LI has been intrigued by the reaction, among the English writing Iraqi bloggers, to the Lancet report. Apparently it was trashed by Iraq the Model – a famous site among the pro-war crowd, that supplies a consistently pro-Bush line. This was too much for a blogger who goes by Konfused Kid (see our links), and he contacted other Iraqi bloggers. In the back and forth, a lot of fascinating, and very, very depressing stories fell out. Instead of listing all these blogs, go to this post at Treasure of Baghdad and read the informal survey he took.

LI’s position has been, consistently, that peace would consist of two parts: American withdrawal, and peace with Iran – since I don’t believe Iraq can be at peace, for one thing, without the latter condition. But because the American occupation has been such a crime against humanity, I recognize the one slimy truth in the stay the course option – American withdrawal might increase the violence. Practically, that means some of the voices surveyed by Baghdad treasure could be murdered. If you go through the Iraqi blogs, murder prowls the posts. And the question is: wouldn’t an American withdrawal be equivalent to the disbanding of the army and security services accomplished by the Americans – the one leading cause of the violence, without any doubt?

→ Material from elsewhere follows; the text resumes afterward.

0.8513], ["Mg", 0.9728, 0.7232, 0.4608], ["Mg", 0.4446, 0.0064, 0.6384], ["Mg", 0.3128, 0.5063, 0.2807], ["Mg", 0.4874, 0.8912, 0.8299], ["N", 0.5805, 0.2817, 0.8011], ["O", 0.8766, 0.8073, 0.4181], ["O", 0.0734, 0.078, 0.2391], ["O", 0.1736, 0.7581, 0.4809], ["Be", 0.6035, 0.1747, 0.4903], ["Be", 0.017, 0.138, 0.7808], ["Be", 0.4042, 0.5047, 0.6599], ["O", 0.8852, 0.5894, 0.2927], ["O", 0.4063, 0.7355, 0.8875], ["N", 0.0365, 0.9545, 0.6533], ["O", 0.0273, 0.6663, 0.3829], ["Mg", 0.5239, 0.4581, 0.4457], ["Mg", 0.3971, 0.212, 0.7147], ["O", 0.0828, 0.5234, 0.7251], ["O", 0.0325, 0.662, 0.6009], ["Be", 0.3052, 0.9112, 0.4558], ["Mg", 0.5813, 0.7638, 0.2662], ["Be", 0.2012, 0.5172, 0.6913], ["Mg", 0.5356, 0.8178, 0.6052], ["O", 0.8143, 0.4906, 0.7085], ["O", 0.5405, 0.5381, 0.8672], ["Be", 0.9667, 0.4783, 0.8441], ["Be", 0.4815, 0.9064, 0.4175], ["Be", 0.0985, 0.5778, 0.4908], ["O", 0.1553, 0.4827, 0.632], ["Be", 0.7941, 0.3671, 0.463], ["Be", 0.9053, 0.9455, 0.3939], ["O", 0.3785, 0.5458, 0.4317], ["N", 0.3504, 0.5446, 0.7165], ["Mg", 0.841, 0.5894, 0.5747], ["H", 0.3718, 0.326, 0.2353], ["H", 0.8447, 0.5883, 0.2575], ["H", 0.0979, 0.127, 0.2047], ["H", 0.7014, 0.0223, 0.2278], ["H", 0.3859, 0.0388, 0.8926], ["H", 0.6503, 0.9927, 0.914], ["H", 0.3959, 0.7873, 0.9175], ["H", 0.6082, 0.5075, 0.8725]]}, "definitions": "The barrier for holes is the channel's valence edge less the insulator's, and that for electrons is the insulator's conduction edge less the channel's. By our own rule, the glass's valence edge passes over one filled level for every 20 anions, which in oxides usually puts it 0.2 to 0.7 eV under the highest, and with nitrogen can put it further. Its conduction edge passes over up to as many empty levels that are spread over fewer than ten atoms.", "run_times": ["r²SCAN and HSE06 on the channel in our DFT code, 2 runs (3 to 12 atoms): 8 to 30 s each on 16 vCPUs (AMD EPYC, Intel Xeon).", "melt, quench and vibrations of the glass with PET-MAD, 6 runs (147 atoms): 3,149 to 3,360 s each on 4 vCPUs (AMD EPYC).", "r²SCAN relaxation of the glass in our DFT code, 6 runs (147 atoms): 102 to 812 s each on 16 vCPUs (AMD EPYC, Intel Xeon).", "levels of the glass in our DFT code, once with HSE06 and twice with dielectric-dependent PBE0, 6 runs (147 atoms): 258 to 689 s each on 16 vCPUs (AMD EPYC, Intel Xeon).", "melt and quench of the film with PET-MAD, 16 runs (174 atoms): 2,611 to 4,003 s each on 4 vCPUs (AMD EPYC).", "relaxation of the sheet on the film with PET-MAD and D3, 16 runs (210 atoms): 623 to 987 s each on 4 vCPUs (AMD EPYC).", "r²SCAN+rVV10 relaxation of the stack in our DFT code, 16 runs (210 atoms): 82 to 425 s each on 16 vCPUs (AMD EPYC, Intel Xeon)."]}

The problem with that argument is that it ignores what the Americans are doing. While keeping a rough and ready order, it is in the service of a larger disorder. The Americans will never allow the things that have to be done in Iraq – the negotion between all parties without any conditions; the possibility of universal amnesty; the serious discussion of disarming the militias, which can only come about if one of those militias isn’t favored (at the moment, the U.S. is favoring the Badr Brigades, by the way). In our analogy between American withdrawal and the disbanding of the Iraqi army, we should add this likeness – the American army, officially headed by the Bush administration, is like the Iraqi army still being headed by Saddam Hussein. Discussions about what the Americans do, or their humanitarian function in Iraq, are pointless if the discussion doesn’t include that the American forces are headed by a petty, incompetent and irresponsible tyrant. This is what happens when a volunteer army is used for mercenary purposes. The double aspect of ownership is, here, a fraud – they are “American” forces, insofar as they are paid for by American money, but they are “Bush’s paramilitary”, insofar as the executive, illegally, has so far extended his executive power as to fling them into Iraq, and refused any feedback from Congress as to what they are doing there. The victims of Bush’s vanity war are the Iraqis. They die. The Americans pay. The Bush white house gets redder and redder with Iraqi blood.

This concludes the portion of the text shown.